Now, it is also in this dimension that Bi’s distinct portrayals of the cinematic
spaces and the narrative designs open up the opportunity to inspect the film from the Merleau-Pontian notion of “embodiment,” a concept detailing the “lived” unity with the world through our body as the agency and through the primacy of perception. The freedom of entering in and out of a realm with undefined boundaries not only
showcases that a certain degree of intimacy can be achieved with a mindset of sensitivity, but ultimately the arousal of perceptual interrogations. The potentiality of the fragments and our hold to them for deeper understandings to the world then yield the same non-dualistic approaches toward the modern landscapes in the film. As
proposed by Shelly Kraicer in the review from Cinema Scope, Kaili Blues brings us
“into direct contact with a vividly imagined dream world, but one that’s quite specifically grounded in details of place, biography, and community.” Bi renders the
film as highly involved in various forms of “evaluations.” It examines to which extent we can sympathize with the characters and their situations. Despite the seemingly illogical narratives, the film in fact constructs a world where perceptions are
encouraged through the temporalization and spatialization of memories. That is, the phenomenon of “exchange” emerges within an underlying continuity where our
perception functions to confirm our current stance and questions the pieces of information given by the perceived. Within such a web of irregularly-connected relationships, the wandering visions will oddly solidify our presence by bringing out the confrontations among divergent perspectives.

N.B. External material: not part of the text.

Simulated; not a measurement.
{"material": "ScRh₃ on GaN(000-1)", "family": "contacts to nitride semiconductors", "design": {"semiconductor": "GaN", "face": "(000-1)", "contact": "ScRh3"}, "name": "ScRh₃ on GaN(000-1)", "semiconductor": "GaN", "semiconductor_face": "(000-1)", "contact": "ScRh3", "contact_structure": "relaxed from COD 2310176", "contact_space_group": "Pm-3m", "spin": "none, so any magnetic order is left out", "terminating_element": null, "segregated_element": null, "method": "Periodic cells of alternating semiconductor and contact, each with two interfaces and its own orientation of the contact, which takes the strain. The learned potential PET-MAD chose each cell's endings and arrangement. Our DFT code then relaxed all but the semiconductor's middle in r²SCAN (PAW, 480 eV). A barrier joins r²SCAN's Fermi level to the bulk's HSE06 band edges through the electrostatic potential in that middle, with spin–orbit coupling in the valence edge. It is the named face's, and the interface energy is the mean of that face's and the opposite one's. The interface energy is against the bulk semiconductor and the strained contact, whose strain energy is the learned potential's, at the chemical potentials given, which are in the middle of any range that is left free, and against the pure element for any added atoms. That with no reservoir has each cell at the potentials that favour it least, of those that the two crystals allow. A relaxation has settled once its forces are under 0.12 eV/Å and the next step promises under 0.03 eV, or once they are under 0.35 eV/Å and two steps have gained under 0.03 eV.", "check_against_measurements": {"summary": "This method failed its comparison with measurements on such contacts. Against published electron barriers of 13 contacts on GaN and AlN, it was 1.16 eV off (root mean square), though studies of n-type and p-type layers differ by more than that among themselves. Within one study, the difference between two contacts was 1.00 eV off, which is worse than the 0.42 eV of predicting none. AlGaN₂, BN, most compounds and interface energies are unchecked. That comparison came before the search was made to favour stoichiometric faces, and a rerun of most of its cases was still worse than predicting none. The calculated gaps of GaN and AlN are 3.15 and 5.61 eV, against a measured 3.43 (Liu et al., MRS Proceedings) and 6.02 (Physical Review B 82, 075208, 2010). So these values are this method's, and aren't known to be a real contact's.", "properties": {}}, "notes": ["with one cell, the barrier is that of the arrangement found, and another search could give a different one", "on this polar face the barrier is rough, as the potential's slope in the semiconductor's middle is followed in a straight line to the face", "every interface is clean and at 0 K; the search lets the outer 3 to 4 Å of each crystal mix, which for a reactive metal can take up most or all of the contact, as that may be only 11 Å thick", "the search is short and can miss the lowest arrangement, and the barriers have no image lowering or band bending", "the k-mesh is shifted to leave out the zone's centre, so states at a band's very edge aren't sampled; a negative barrier means that the Fermi level lies in the band, and its size is rough", "VASP supplied the band edges' small steps from the k-mesh to the true extrema, and the spin–orbit shift", "in choosing the cells, any more or less N than a stoichiometric face has was priced at whichever end of the semiconductor's range of chemical potentials favours it least", "the search could add or remove outer atoms, so the element that meets the contact needn't be the one that usually ends this face"], "caution": "Some of these results are doubtful; see the notes after them.", "electron_barrier_eV": -0.07, "hole_barrier_eV": 3.22, "hse06_band_gap_eV": 3.15, "interface_energy_J_per_m2": 0.69, "interface_energy_with_no_reservoir_J_per_m2": 1.49, "values_are": "means over the cells", "cells_without_a_result": 0, "barrier_standard_error_eV": 0.27, "barrier_standard_error_is": "from the 0.27 eV by which such a contact's cells usually scatter", "chemical_potentials_against_the_elements_eV": {"Ga": -0.65, "N": -0.65, "Sc": -1.31, "Rh": -0.44}, "cells": [{"contact_face": "(111)", "contact_strains_percent": [0.2, 0.2], "area_angstrom2": 26.4, "formula": "Ga27N27Rh18Sc8", "electron_barrier_eV": -0.07, "hole_barrier_eV": 3.22, "interface_energy_J_per_m2": 0.69, "rough_electron_barrier_at_the_opposite_face_eV": 1.62, "k_mesh": [6, 6, 1], "largest_force_eV_per_angstrom": 0.027, "relaxation_settled": true, "thickest_mixed_layer_angstrom": 0.0, "contact_atoms": 26, "contact_atoms_over_3.6_angstrom_from_the_semiconductors": 20, "structure_from_the_learned_potential": {"lattice_angstrom": [[4.783, 2.761, 0.0], [-4.783, 2.761, 0.0], [-1.595, 0.935, 38.764]], "species": ["Sc", "Rh", "Rh", "Rh", "Rh", "Rh", "Rh", "Sc", "Ga", "Ga", "Ga", "N", "N", "N", "Ga", "Ga", "Ga", "N", "N", "N", "Ga", "Ga", "Ga", "N", "N", "N", "Ga", "Ga", "Ga", "N", "N", "N", "Ga", "Ga", "Ga", "N", "N", "N", "Ga", "Ga", "Ga", "N", "N", "N", "Ga", "Ga", "Ga", "N", "N", "N", "Ga", "Ga", "Ga", "N", "N", "N", "Ga", "Ga", "Ga", "N", "N", "N", "Sc", "Sc", "Sc", "Rh", "Rh", "Rh", "Rh", "Rh", "Rh", "Sc", "Rh", "Sc", "Rh", "Rh", "Rh", "Sc", "Rh", "Rh"], "cartesian_positions_angstrom": [[0.0, 3.68, -15.394], [-2.376, 2.307, -15.338], [0.005, 0.899, -15.339], [2.374, 2.301, -15.34], [-0.8, 2.338, -13.113], [1.558, 3.659, -13.113], [-0.762, 5.038, -13.112], [1.593, 0.92, -13.085], [-1.531, 2.729, -10.724], [1.591, 2.825, -10.724], [-0.054, 5.48, -10.724], [1.595, 0.916, -10.196], [3.19, 3.678, -10.01], [0.001, 3.678, -9.984], [1.595, 0.917, -8.147], [-1.594, 0.917, -8.073], [0.001, 3.678, -8.058], [1.597, 2.741, -7.463], [0.013, 0.007, -7.463], [-1.61, 2.763, -7.463], [-1.601, 2.763, -5.506], [0.007, 0.004, -5.506], [1.596, 2.752, -5.506], [-3.189, 3.68, -4.864], [3.188, 3.68, -4.876], [0.0, 3.68, -4.878], [-3.188, 3.682, -2.917], [3.188, 3.682, -2.917], [0.0, 3.682, -2.917], [-1.594, 2.761, -2.277], [0.0, 0.0, -2.277], [1.594, 2.761, -2.277], [-1.594, 2.761, -0.32], [0.0, 0.0, -0.32], [1.594, 2.761, -0.32], [-3.188, 3.682, 0.32], [3.188, 3.682, 0.32], [0.0, 3.682, 0.32], [-3.188, 3.682, 2.277], [3.188, 3.682, 2.277], [0.0, 3.682, 2.277], [-1.594, 2.761, 2.917], [0.0, 0.0, 2.917], [1.594, 2.761, 2.917], [-1.594, 2.764, 4.854], [0.002, 0.003, 4.854], [1.595, 2.765, 4.854], [-3.188, 3.686, 5.517], [3.19, 3.683, 5.517], [-0.002, 3.683, 5.517], [3.193, 3.683, 7.443], [1.594, 0.93, 7.443], [-0.005, 3.683, 7.443], [1.593, 2.777, 8.109], [-1.605, 2.759, 8.11], [-4.773, 2.76, 8.109], [1.593, 2.833, 10.026], [-1.648, 2.732, 10.027], [-4.722, 2.737, 10.026], [1.595, 0.994, 10.785], [-0.057, 3.653, 10.786], [-1.535, 0.892, 10.786], [3.19, 1.85, 12.277], [0.003, 1.85, 12.318], [1.598, 4.609, 14.338], [-0.807, 3.222, 14.408], [4.001, 3.218, 14.407], [1.597, 1.861, 14.41], [0.799, 3.238, 16.655], [-1.602, 1.845, 16.657], [0.808, 0.459, 16.659], [3.19, 1.851, 16.689], [-2.391, 3.227, 18.912], [0.0, 1.853, 18.908], [0.004, 4.612, 18.913], [2.391, 3.23, 18.913], [3.996, 3.227, 21.159], [-3.189, 1.853, 21.166], [1.592, 1.86, 21.16], [-0.803, 3.221, 21.161]]}, "structure_relaxed_in_r2scan": {"lattice_angstrom": [[4.783, 2.761, 0.0], [-4.783, 2.761, 0.0], [-1.591, 0.949, 38.769]], "species": ["Sc", "Rh", "Rh", "Rh", "Rh", "Rh", "Rh", "Sc", "Ga", "Ga", "Ga", "N", "N", "N", "Ga", "Ga", "Ga", "N", "N", "N", "Ga", "Ga", "Ga", "N", "N", "N", "Ga", "Ga", "Ga", "N", "N", "N", "Ga", "Ga", "Ga", "N", "N", "N", "Ga", "Ga", "Ga", "N", "N", "N", "Ga", "Ga", "Ga", "N", "N", "N", "Ga", "Ga", "Ga", "N", "N", "N", "Ga", "Ga", "Ga", "N", "N", "N", "Sc", "Sc", "Sc", "Rh", "Rh", "Rh", "Rh", "Rh", "Rh", "Sc", "Rh", "Sc", "Rh", "Rh", "Rh", "Sc", "Rh", "Rh"], "cartesian_positions_angstrom": [[0.013, 3.665, -15.357], [-2.381, 2.302, -15.346], [0.015, 0.896, -15.344], [2.391, 2.276, -15.344], [-0.817, 2.309, -13.121], [1.587, 3.637, -13.119], [-0.753, 5.048, -13.113], [1.596, 0.911, -13.094], [-1.519, 2.741, -10.747], [1.577, 2.836, -10.741], [-0.057, 5.472, -10.741], [1.595, 0.921, -10.184], [3.188, 3.684, -10.016], [0.0, 3.682, -9.964], [1.594, 0.921, -8.164], [-1.595, 0.922, -8.088], [-0.001, 3.682, -8.059], [1.599, 2.743, -7.455], [0.013, 0.015, -7.455], [-1.614, 2.767, -7.454], [-1.604, 2.764, -5.51], [0.006, 0.008, -5.51], [1.596, 2.753, -5.51], [-3.189, 3.682, -4.853], [3.188, 3.682, -4.864], [-0.0, 3.682, -4.869], [-3.188, 3.682, -2.917], [3.188, 3.682, -2.917], [0.0, 3.682, -2.917], [-1.594, 2.761, -2.277], [0.0, 0.0, -2.277], [1.594, 2.761, -2.277], [-1.594, 2.761, -0.32], [0.0, 0.0, -0.32], [1.594, 2.761, -0.32], [-3.188, 3.682, 0.32], [3.188, 3.682, 0.32], [0.0, 3.682, 0.32], [-3.188, 3.682, 2.277], [3.188, 3.682, 2.277], [0.0, 3.682, 2.277], [-1.594, 2.761, 2.917], [0.0, 0.0, 2.917], [1.594, 2.761, 2.917], [-1.595, 2.761, 4.862], [0.0, -0.0, 4.862], [1.594, 2.762, 4.862], [-3.189, 3.684, 5.512], [3.19, 3.681, 5.512], [-0.002, 3.681, 5.512], [3.192, 3.68, 7.456], [1.593, 0.927, 7.456], [-0.006, 3.679, 7.456], [1.594, 2.774, 8.102], [-1.606, 2.756, 8.102], [-4.774, 2.755, 8.102], [1.594, 2.822, 10.045], [-1.648, 2.733, 10.045], [-4.733, 2.731, 10.045], [1.59, 0.992, 10.769], [-0.061, 3.645, 10.769], [-1.533, 0.888, 10.768], [3.186, 1.841, 12.368], [-0.004, 1.843, 12.352], [1.602, 4.606, 14.404], [-0.804, 3.209, 14.43], [4.009, 3.222, 14.431], [1.578, 1.863, 14.433], [0.805, 3.254, 16.698], [-1.602, 1.842, 16.698], [0.816, 0.447, 16.697], [3.189, 1.847, 16.699], [-2.372, 3.236, 18.931], [0.011, 1.847, 18.919], [-0.006, 4.609, 18.93], [2.408, 3.217, 18.927], [4.001, 3.222, 21.178], [-3.178, 1.847, 21.166], [1.607, 1.855, 21.179], [-0.794, 3.226, 21.183]]}}], "notes_on_the_results": {"notes": ["at electron barriers under 0.29 eV the Fermi level is inside r²SCAN's own conduction band, whose electrons may hold the barrier up", "the search could add or remove atoms at the chemical potentials given, as if from a reservoir, and the interface energy includes what that gained; had the two crystals been their only source, with pure elements left over, the same cells would give 1.49 J/m², or less if those elements reacted in turn"]}, "run_times": ["structure search with the learned potential PET-MAD, 2 runs (80 to 129 atoms): 464 to 510 s each on 16 vCPUs (AMD EPYC, Intel Xeon).", "r²SCAN relaxation in our DFT code (80 atoms): 201 s on 16 vCPUs (AMD EPYC).", "r²SCAN single point in our DFT code (80 atoms): 187 s on 16 vCPUs (AMD EPYC)."]}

Otherworldly and strangely intimate, the journey from Kaili to Zhenyuan manifests the geographical and emotional intertwinement that brings up a complex temperament. In the fast-changing world, the objects that speak of possible
revitalizations through the downtrodden economy certainly project cinematic potentiality. The ambiguity of the fragments in the larger modern landscape may possibly raise questions in terms of how we confer upon one another the ontological significance together in the process of becoming, and how such a harmony harbors
differences to allow for the mappings of our individual history. The investigations into the fragmentariness of the memorial objects and the traversing bodies should be
further juxtaposed in the discussions of modern ruins in the following chapter, along with Bi’s editing style and his intentional locale selections. In Chapter Two, modern
ruins will be closely examined in regards to how they emerge illustrative of embodied
spaces through Merleau-Pontian phenomenology, and how such cinematic spaces itself demonstrate the image of “transitions” along with the psychological
development of the characters. Based on the investigations, we should gain a better understanding on how modern ruins exhibit crucial filmic elements that not only deepen the film’s visual aesthetics, but its emotional depths.
Chapter Two
Modern Ruins and Merleau-Pontian Embodiment in Kaili Blues
Bi once stated in an interview that “I have a number of ruinous spaces in my film.
Ruins render illusions more easily. A living place once enriching is now left with nothing.” In Kaili Blues, modern ruins indeed ground the fabric of daily scenarios that
join together locality and poetic sensuality. From everyday residences to the overall landscapes, the cinematic spaces of modern ruins in Kaili Blues can be understood as imperative in terms of the discussions of the ambiguous phenomena in the film. The following explorations will thus begin with the characteristics of modern ruins to argue for the influence of such space settings. The sensorial openness evident in the film will then pave way for deeper elaborations on the heightened sense of bodiliness in modern ruins. Later, through Merleau-Pontian notion of “embodiment,” the essence and necessity of the role of body in perceptual experiences will be accentuated to bring out the underlying profundity of primitive understandings toward the world. The
examinations will incorporate the plot setting, cinematography, and editing style to reveal a form of “ruinous” vision toward self, others, and the world.